As a freakishly tall person, it pains me to say that I am a dreadful basketball player, and always have been.  You never saw such an awkward, uncoordinated long-limbed thing attempt to play a sport.  Imagine a newly-born giraffe taking its first steps. Now, have it dribble in a tank top and you’re still nowhere near the level of failure achieved by someone so vertically gifted.

Pop came from Indiana, where they take their basketball very seriously. But he had other things in mind and made his way out of the cornfields, moving west to settle in San Francisco in the 1970s.

Mom is fourth-generation San Franciscan, a one-time model lauded for her height who took a job as a secretary before the ink was dry on her diploma from Mercy High School. Mom had been at the office nearly ten years when Pop, with his wry Midwestern humor and dreamy sweep of Robert Redford hair, was hired on.  Her first thought upon seeing him went something like, Whoa, who’s the new guy? They soon began dating.

Weather permitting, Pop and a few of his work buddies would drive through Pacific Heights on their lunch hour, all the way to the very end of Vallejo where it edges up against the Presidio.  There, somewhat inexplicably, among the city’s most imposing mansions, was a solitary basketball hoop.  It stood at that dead end, planted in a stretch of concrete that was part of no one’s driveway or property.  Mom tagged along but sat in the car most days, sipping on a coffee from All-Star Donuts and listening to the radio while Pop and the boys played two-on-two. When the coffee got cold and the fog horns bugled, they put their ties back on and returned to the office. 

They got married in their blue jeans at City Hall in November 1978.   One week later, Harvey Milk and George Moscone were killed.  I was born a few years after, in Oregon, and from that point on San Francisco was a place we came to visit.
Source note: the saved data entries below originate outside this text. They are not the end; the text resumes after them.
{"formula": "In(101) on PdCoO2(01−12) (delafossite structure)", "xc": "ML-r2SCAN+rVV10", "remark": "this method failed a lab check", "reversible work per unit area to separate the interface into two free surfaces [J/m^2]": 1.65}
{"formula": "amorphous SmBN2 in contact with GaN", "xc": "ML-r2SCAN with hybrid band edges", "remark": "a learned potential made the glass; this method failed a lab check; 4f levels left out", "conduction band offset (barrier for electrons) [eV]": 0.84}
{"formula": "Y3HfC4", "sg": "Cmmm", "xc": "ML-DFT-r2SCAN", "elastic shear modulus [GPa]": 96}
{"formula": "Y3InN", "sg": "Pm-3m", "case": "(100) surface", "xc": "ML-RPBE", "H adsorption energy (RPBE) [eV]": -0.82}
{"formula": "Sr2Mg9Sc6Zn8Au10", "sg": "P-4m2", "xc": "ML-DFT-r2SCAN", "electron-phonon resistivity at 300 K [μΩ·cm]": 38.1}
{"formula": "Ba3HfO5", "sg": "P4/nmm", "xc": "ML-DFT-r2SCAN", "average LTC at 300 K excluding isotope scattering, from r2SCAN Boltzmann transport calculations [W/m·K]": 1.59}
{"formula": "FrBa2Y5S22", "sg": "Cm", "xc": "ML-DFT-r2SCAN", "electron effective mass [m_e]": 0.97}
{"formula": "InGa4AgSe4S4", "sg": "P1", "case": "at 300 K", "xc": "ML-r2SCAN+rVV10", "phonon thermal conductivity of the isotopically pure crystal [W/m·K]": 2.34}
{"formula": "HgS/ZnS1−xSex (x = 0.625) (substrate: GaAs(110))", "xc": "ML-HSE06 + SOC", "remark": "this method failed a lab check", "electron barrier from HgS into ZnS0.375Se0.625 [eV]": 1.40}
{"formula": "Sr4Ti11O26", "sg": "P1", "xc": "ML-r2SCAN+rVV10", "elastic shear modulus [GPa]": 65}
{"formula": "single-layer SnO on a Cu(110) electrode", "xc": "ML-r2SCAN+rVV10 with HSE06 band edges", "remark": "this method failed a lab check", "n-type Schottky barrier height [eV]": 1.64}
{"formula": "Sr3Ca6MgZn2O12", "sg": "C2/m", "xc": "ML-r2SCAN+rVV10, without spin-orbit coupling, over all directions", "electron effective mass [m_e]": 0.46}
{"formula": "P19Ga30Se51 glass", "xc": "ML-r2SCAN+rVV10", "remark": "a learned potential made the glass", "density (d) [g cm⁻³]": 4.34}
{"formula": "NbGaGe", "sg": "P3212", "case": "(11-20)-oriented surface", "xc": "ML-RPBE", "O adsorption energy (RPBE) [eV]": -1.05}
{"formula": "ZnCuHg4S3O3", "sg": "Pbcm", "case": "vacancy on the S sublattice, in the growth that favours it most", "xc": "ML-r2SCAN+rVV10 with HSE06 band edges", "remark": "further charges may be stable", "formation energy ΔEf with the Fermi level at the center of the bandgap [eV]": 0.61}
{"formula": "Pd3Te2(110)/hexagonal MoTe2(0001)", "xc": "ML-r2SCAN+rVV10 with HSE06 band edges", "remark": "this method failed a lab check", "n-type Schottky barrier height [eV]": 0.51}
{"formula": "Ge25As19Te33Si23 glass", "xc": "ML-r2SCAN+D3", "remark": "a learned potential made the glass", "predicted gap without tail states [eV]": 1.17}
{"formula": "Dy2PdGeO6", "sg": "P42/mnm", "case": "neutral vacancy on the O sublattice, O-rich", "xc": "ML-DFT-r2SCAN", "E_f [eV]": 3.79}
{"formula": "Cd2GeTe2Se", "sg": "R3m", "case": "(01-12) surface, from the bulk band edges", "xc": "ML-r2SCAN+rVV10", "ionization potential [eV]": 5.19}
{"formula": "β-Al1.25In0.25Ga0.5O3/β-Al0.75In0.5Ga0.75O3 on β-In0.25Ga1.75O3(010)", "xc": "an ML model of a dielectric-dependent hybrid + SOC", "remark": "this method failed a lab check", "electron barrier from β-Al1.25In0.25Ga0.5O3 into β-Al0.75In0.5Ga0.75O3 [eV]": -0.71}
{"formula": "Re2MnB2", "sg": "P-3m1", "case": "(01-11) surface", "xc": "an ML model of the study of adsorption in HSE06+D4 (starting from r2SCAN's structures)", "HSE06+D4 adsorption energy of hydrogen [eV]": -1.01}
{"formula": "I4/mmm SrO2(001) on R3m Sb2TeSe2(0001)", "xc": "ML-r2SCAN+rVV10 with HSE06 band edges", "hole barrier from SrO2 into Sb2TeSe2 [eV]": -1.02}
{"formula": "Cu2Sb/H-terminated diamond(110)", "xc": "ML-r2SCAN with HSE06 band edges", "remark": "this method failed a lab check", "n-type Schottky barrier height [eV]": 4.91}
{"formula": "GeNb2O7", "sg": "Pnna", "case": "interstitial Ru", "xc": "an ML model of the study of a defect (r2SCAN, against HSE06's band edges)", "remark": "further charges may be stable", "mid-gap defect formation energy in the most favourable chemical-potential limit [eV]": -0.24}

Our family and old friends lived here, but I certainly never did.  But I always wondered if I would.

Nine years ago, I married the wrong man.  He had a temper and demeanor that grew increasingly violent as time went on, and no amount of talking or pleading could convince him to change. I refused to be a silently suffering abused wife and sign myself away to that life.  So eventually, like the narrator in a twangy country ballad, I left one night with no more than what fit in the back of a truck.  The only thing that was in my mind was getting many miles of road between me and him.  And where did the road end up taking me?  San Francisco.

I stayed with family for those first few months, and eventually found a cute little studio on Jackson and Baker.  During those early days of exploring my new neighborhood, I turned a corner on what is today known as Billionaire’s Row and came face to face with the basketball hoop. I immediately knew what I was looking at, having heard that portion of the story of my parents’ courtship years before.  There it stood, tall and stalwart at the street’s end, as it had thirty years before, a piece of family history watching over this new crowd of San Franciscans passing beneath it, running the Lyon Street stairs in Lululemon pants.

I never dreamed my life would circle around the way it has.  I thought of this as I stood staring at the hoop, imagining Pop’s ghost whiz past me to shoot a layup.  God help me if I was ever passed the ball. Because you know I’d miss.